6. Virginia Cavaliers (LW: 6): There’s a culture shift in Charlottesville under head coach Mike London, and it’s becoming more and more apparent by the day. Recruiting well, and showing some newfound intensity, how high the Hoos can climb is now anyone’s guess. Of course, they’ll have to get past “big brother” Virginia Tech first, but I wouldn’t be shocked if this was the year.
7. Georgia Tech Yellow Jackets (LW: 7): It’s put-up or shut-up time for Tevin Washington and Paul Johnson’s triple-option. As we’ve detailed here on the site, fans are getting restless, especially with quarterbacks waiting in the wings, and no proven receivers on the roster. On the defensive end, they also need to regroup after losing standout linebacker Julian Burnett for the season.
8. Pittsburgh Panthers (LW: 10): If quarterback Tino Sunseri can prove himself at least an average signal-caller this year (always debatable) and cut down on mistakes, the Pitt run-game should be able to handle the rest. Folks are curious to see how well running back Ray Graham will perform in his return from injury. If he’s back to his old self, the one-two punch of Graham and heralded freshman Rushel Shell could be among the most lethal in college football.
9. Syracuse Orange (LW: 11): There’s a fair chance Syracuse fails to make the postseason again this year, but it won’t be for lack of ability. With one of the nation’s toughest non-conference schedules, the team is experimenting with everything this spring to see what sticks. That includes an intriguing two-quarterback formation that will try to employ the strengths of both incumbent Ryan Nassib and the future, Ashton Broyld.
10. Miami (FL) Hurricanes (LW: 8): Another team with distractions galore, Miami needs to find a way to decrease the program’s current talent churn-rate. It’s possible, however, much is still up in the air until the NCAA rules on its violations. With that dark cloud and a tough schedule, how the Hurricanes perform this season is really anyone’s guess.
11. Wake Forest Demon Deacons (LW: 9): Tanner Price needs help for the Deacs to be successful in 2012. But he may not get much of it. Replacing key targets, and nearly his entire offensive line, the rising-junior will be called upon to be more mobile with the football. A competent running game would also help him out, but it just hasn’t been the case for Wake of late.
12. Duke Blue Devils (LW: 12): Is this that turn-the-corner year everyone both within and outside of Duke’s program have foretold for so long? Actually, maybe. The enormous talent-gap now gone between the Blue Devils and at leas the middle of the ACC, the offense is good enough to hang with opponents — so long as the defense can make stops.

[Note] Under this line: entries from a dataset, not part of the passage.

Calculated properties

AlN(0001), with three F for every four top Al atoms, etch step *AlF + HF(g) → *AlF-F + H (on 1 N) (HF splitting its H-F bond), reactant geometry around one N of the site: r(N-Al) = 1.91, 1.91, 1.91, 1.91 Å, in-plane cell area 1.00 nm²
functional: rev-vdW-DF2//r2SCAN+rVV10
remark: not checked against measurements; a higher saddle may lie on the way; the polar slab has an unscreened field; the saddle covers only a later part of the step
reaction barrier measured from the adsorbed initial state: 1.15 eV
ETS (relative to separated reactants): -0.15 eV

H-saturated Ge(100)-(2×1) dimer surface, one H per dimer atom, reaction Ge-H* + Hf(NMe2)4 → Ge-NMe2* + HfH(NMe2)3 (ligand's swap with surface hydrogen), in-plane supercell area 1.28 nm²
functional: r2SCAN+rVV10
remark: not checked against measurements; a lower path may exist
activation energy with respect to the adsorbed reactant: 0.95 eV
TS energy vs. separated reactants: 0.26 eV
reverse reaction barrier relative to the adsorbed product state: 0.18 eV
overall barrier height, largest energy difference between any state and a later, higher one, counting desorption: 1.58 eV

α-cristobalite SiO2(101) surface with a coverage of 4.9 F/nm², etch step (*O)3SiF + ClF3(g) → (*O)2SiF2 + *OClF2 (ClF3 breaking the Si-O back bond), A_cell = 1.63 nm²
functional: HSE06-D3(BJ)//r2SCAN+rVV10 with a ωB97M-V cluster correction
remark: r2SCAN+rVV10 missed its lab check on barriers; a lower path may exist
reaction barrier measured from the adsorbed initial state: 1.03 eV
ETS (relative to separated reactants): 0.80 eV
overall forward barrier (maximum energy rise between any two states in reaction order): 1.03 eV

hydrogenated amorphous silicon carbonitride (SiCN:H) with 39% H (modelled as Si36N22C28H54), reaction Si-N + H2S → Si-SH + H-N of one molecule with one Si-N bond, at the bond with the lowest transition state found
functional: r2SCAN on r2SCAN+rVV10 geometries
remark: barely checked against measurements; the glass is a bond-switching model; probably about 0.2 eV too low, to judge by coupled cluster on molecules; not counting bonds whose product is barely a minimum; the attacked bond doesn't fully break; a higher saddle may lie on the way
barrier height from the molecule's lowest-energy configuration adjacent to the bond: 0.60 eV

chlorine-passivated silicon (001) surface with 2×1 periodicity, reaction AsH3(g) + Cl* → AsH2* + HCl(g) (exchange with a surface group; the two bonds swap partners) at a surface Ge atom next to Ge, in-plane supercell area 2.36 nm²
functional: RPBE//r2SCAN+rVV10
remark: not checked against measurements
activation energy with respect to the adsorbed reactant: 1.57 eV
TS energy vs. separated reactants: 1.64 eV
reverse reaction barrier relative to the adsorbed product state: 0.57 eV

ZrF4(100) in the β phase, ligand transfer F* + Al(CH3)3 → CH3* + AlF(CH3)2, which hands CH3 to a top Zr atom (originally bonded to 6 F), 1.54 nm² slab cell
functional: r2SCAN+rVV10
remark: this method missed its lab check on barriers; a higher saddle may lie on the way; a lower path may exist
reaction barrier with respect to the adsorbed reactant: 0.18 eV
ETS relative to the separated reactants: -1.22 eV
activation energy of the reverse reaction, measured from the adsorbed products: 0.49 eV
maximum energy climb along the path through desorption, from any state to a later one: 1.96 eV

otherwise clean Si0.75Ge0.25(001)-(2×1) coherently strained to Si (−1.0% strain), reaction Cl* + H* → HCl(g) (recombinative desorption) at the two atoms of one dimer (Si-Cl and Ge-H), in-plane supercell area 2.36 nm²
functional: HSE06-D3(BJ)//r2SCAN+rVV10
remark: r2SCAN+rVV10 missed its lab check on barriers; no saddle was found; one random arrangement of the alloy
reaction barrier: 2.38 eV
overall barrier height, largest energy difference between any state and a later, higher one, counting desorption: 2.38 eV

amorphous InGaZnO4 with a surface OH concentration of 6.9 per nm², reaction O-H* + O-SiH(NMe2)2* → (O)2SiH(NMe2)* + HNMe2 (later ligand exchange; following O-H* + SiH(NMe2)3 → O-SiH(NMe2)2* + HNMe2; the grafted Si is bonded to one O of the surface), in-plane supercell area 1.16 nm²
functional: HSE06-D3(BJ)//r2SCAN+rVV10
remark: r2SCAN+rVV10 missed its lab check on barriers; may be largely strain; one patch of a glass that a learned potential made
reaction barrier: 1.31 eV
reverse reaction barrier relative to the adsorbed product state: 0.72 eV
overall barrier height, largest energy difference between any state and a later, higher one, counting desorption: 1.31 eV

clean Ge(001)-(2×1) surface, reaction SiH4(g) → SiH3* + H* (dissociative adsorption; SiH3 goes to the Sn atom and H to the Ge atom) at neighbouring atoms of two dimers in one row (bare Ge and bare Sn), in-plane supercell area 2.56 nm²
functional: rev-vdW-DF2//r2SCAN+rVV10
remark: r2SCAN+rVV10 missed its lab check on barriers
activation energy with respect to the adsorbed reactant: 0.74 eV
TS energy vs. separated reactants: 0.46 eV
backward reaction barrier: 1.09 eV
max(Ej − Ei) over all states i and later states j of the reaction path: 0.74 eV

H-covered In0.5Ga0.5P(001), 2×2 reconstructed, reaction Al(CH3)3(g) + H* → Al(CH3)2* + CH4(g) (exchange with a surface group; the molecule's C atom bonds to the surface group's H atom, and the rest of the molecule stays on the surface) at a surface P atom, one H per dimer, 1.28 nm² cell
functional: ωB97M-V//r2SCAN+rVV10
remark: not checked against measurements; one random arrangement of the alloy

13. Boston College Eagles (LW: 13): Even without departed star Luke Kuechly, the BC defense can hold its own in 2012. But what about the offense? The anemic group celebrates Montel Harris‘s return, but not without more injury concerns. Should the burden fall to QB Chase Rettig to run the show, it could be another very bumpy ride for the Eagles.
14. Maryland Terrapins (LW: 14): With the Danny O’Brien circus over, focus now shifts to Maryland learning how to win football games again. There’s a lot of inexperience on this team, of course, but that can also bring promise. At this point, anyone opposed to head coach Randy Edsall has likely left the program, leaving it up to him to work with personnel to produce results. No one’s saying it won’t be rough, but at least there’s a chance at success.